> Selected extract
Making Friends or Making Sense

So I joined Facebook recently. I didn’t really want to –or, to be very honest, I never really thought about whether I wanted to– but Dimitra asked me to, so that she could write that she’s married to me. Which was very sweet, actually. Also, not that I am worried about such things, but one should perhaps make sure that no one would send her messages like: “Hey, I’m a bachelor in my late twenties, have brown curly hair and glasses and look a bit silly, but in a sweet way. Also, I never forget to take the rubbish out, dishes are never greasy after I’ve washed them and I don’t do grumpy moods.”

Of course, I didn’t want to appear like a sad loner whose only friend is his wife. (It’s the internet, after all, so we can pretend as much as we want to.) So I asked a few people to become my friend. And then a few other people asked me to become their friend too and since I know them, kind of, I couldn’t really say no. And then someone complained that I didn’t have my photo on the site and that that looked a bit silly, which, admittedly, it did, so I uploaded a recent one. And then there was a rather empty profile too, which looked like I’m a very secretive person. Which I’m not.

So now I’ve spent at least one hour a week in the past weeks, trying to think of more bands to include in my list of favourite bands, so that it would look interesting and eclectic, but still me, and of books I really liked, without naming just my recently read ones, which I really liked too, but which would appear a bit silly as a list of all-time favourites. An hour a week is not very much, no, but it’s still more than half a percent of my time. So if I ever send you an email, starting with an excuse about being busy: that’s a blatant lie.

> Work to complete
Using the text about joining Facebook, give a brief answer to each of the following.
(a) Who asked the narrator to join Facebook?
(b) What did someone complain was missing from the site?
(c) How much time per week, at minimum, has the narrator spent in the past weeks trying to think of more bands and books to list?

> Record set
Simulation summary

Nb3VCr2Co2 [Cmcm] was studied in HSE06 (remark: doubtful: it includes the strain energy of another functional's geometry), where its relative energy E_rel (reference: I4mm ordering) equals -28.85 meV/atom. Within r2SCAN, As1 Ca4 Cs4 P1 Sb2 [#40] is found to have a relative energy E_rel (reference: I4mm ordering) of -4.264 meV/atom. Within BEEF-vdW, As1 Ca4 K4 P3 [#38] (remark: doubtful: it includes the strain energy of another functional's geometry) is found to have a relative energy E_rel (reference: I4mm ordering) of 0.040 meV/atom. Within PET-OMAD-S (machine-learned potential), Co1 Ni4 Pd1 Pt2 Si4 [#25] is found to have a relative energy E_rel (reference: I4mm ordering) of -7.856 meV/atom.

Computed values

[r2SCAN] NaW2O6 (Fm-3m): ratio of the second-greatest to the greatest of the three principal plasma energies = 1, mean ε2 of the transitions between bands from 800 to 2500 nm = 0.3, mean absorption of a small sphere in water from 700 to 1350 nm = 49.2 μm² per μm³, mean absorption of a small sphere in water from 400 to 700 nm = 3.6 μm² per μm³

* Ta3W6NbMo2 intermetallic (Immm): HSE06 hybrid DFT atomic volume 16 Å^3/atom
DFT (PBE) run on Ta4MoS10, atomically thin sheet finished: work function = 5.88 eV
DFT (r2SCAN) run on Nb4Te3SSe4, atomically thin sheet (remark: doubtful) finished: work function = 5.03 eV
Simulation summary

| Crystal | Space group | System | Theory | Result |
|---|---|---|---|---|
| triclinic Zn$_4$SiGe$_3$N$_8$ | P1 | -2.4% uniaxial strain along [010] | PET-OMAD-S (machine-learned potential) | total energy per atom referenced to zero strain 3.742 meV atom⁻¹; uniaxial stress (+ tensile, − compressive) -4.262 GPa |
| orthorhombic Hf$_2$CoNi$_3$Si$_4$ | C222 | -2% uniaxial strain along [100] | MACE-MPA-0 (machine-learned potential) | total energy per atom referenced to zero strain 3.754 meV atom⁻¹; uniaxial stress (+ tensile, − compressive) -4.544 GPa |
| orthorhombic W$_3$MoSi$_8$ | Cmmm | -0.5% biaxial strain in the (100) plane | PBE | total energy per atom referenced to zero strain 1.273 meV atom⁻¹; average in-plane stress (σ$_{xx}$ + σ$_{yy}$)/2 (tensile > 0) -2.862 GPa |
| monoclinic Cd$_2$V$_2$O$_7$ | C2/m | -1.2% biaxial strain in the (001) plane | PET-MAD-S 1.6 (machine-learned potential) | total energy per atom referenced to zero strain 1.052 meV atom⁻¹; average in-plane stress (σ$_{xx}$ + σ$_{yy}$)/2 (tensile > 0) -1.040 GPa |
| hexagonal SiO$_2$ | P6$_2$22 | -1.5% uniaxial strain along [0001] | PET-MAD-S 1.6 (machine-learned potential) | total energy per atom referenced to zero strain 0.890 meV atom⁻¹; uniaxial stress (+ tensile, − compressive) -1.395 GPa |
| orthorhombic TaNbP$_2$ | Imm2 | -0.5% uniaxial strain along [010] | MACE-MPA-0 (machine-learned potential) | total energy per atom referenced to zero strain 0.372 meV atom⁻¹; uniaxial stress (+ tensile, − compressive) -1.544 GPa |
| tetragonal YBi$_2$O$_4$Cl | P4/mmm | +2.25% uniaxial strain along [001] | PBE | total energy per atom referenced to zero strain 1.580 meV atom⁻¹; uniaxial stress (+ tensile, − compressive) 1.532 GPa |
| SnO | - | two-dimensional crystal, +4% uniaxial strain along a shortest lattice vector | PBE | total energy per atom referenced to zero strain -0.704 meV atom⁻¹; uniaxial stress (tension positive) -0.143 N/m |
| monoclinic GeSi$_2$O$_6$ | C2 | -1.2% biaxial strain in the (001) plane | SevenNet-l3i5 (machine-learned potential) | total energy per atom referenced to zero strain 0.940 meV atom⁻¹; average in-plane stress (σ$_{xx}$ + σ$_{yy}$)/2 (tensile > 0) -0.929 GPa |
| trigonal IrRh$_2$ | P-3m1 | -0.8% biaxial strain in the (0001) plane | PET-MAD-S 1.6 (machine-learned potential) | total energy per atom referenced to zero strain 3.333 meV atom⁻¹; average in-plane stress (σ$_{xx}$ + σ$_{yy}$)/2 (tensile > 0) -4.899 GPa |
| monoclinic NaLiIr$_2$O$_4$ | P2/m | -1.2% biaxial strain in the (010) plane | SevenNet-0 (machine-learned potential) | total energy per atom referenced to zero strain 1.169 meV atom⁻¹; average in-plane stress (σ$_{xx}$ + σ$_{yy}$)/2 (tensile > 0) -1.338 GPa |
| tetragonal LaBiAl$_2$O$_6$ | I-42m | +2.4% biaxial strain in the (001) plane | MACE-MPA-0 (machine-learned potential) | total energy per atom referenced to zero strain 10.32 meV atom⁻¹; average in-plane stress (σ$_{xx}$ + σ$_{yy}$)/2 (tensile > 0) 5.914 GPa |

> The answer
(a) Dimitra
(b) The narrator's photo
(c) One hour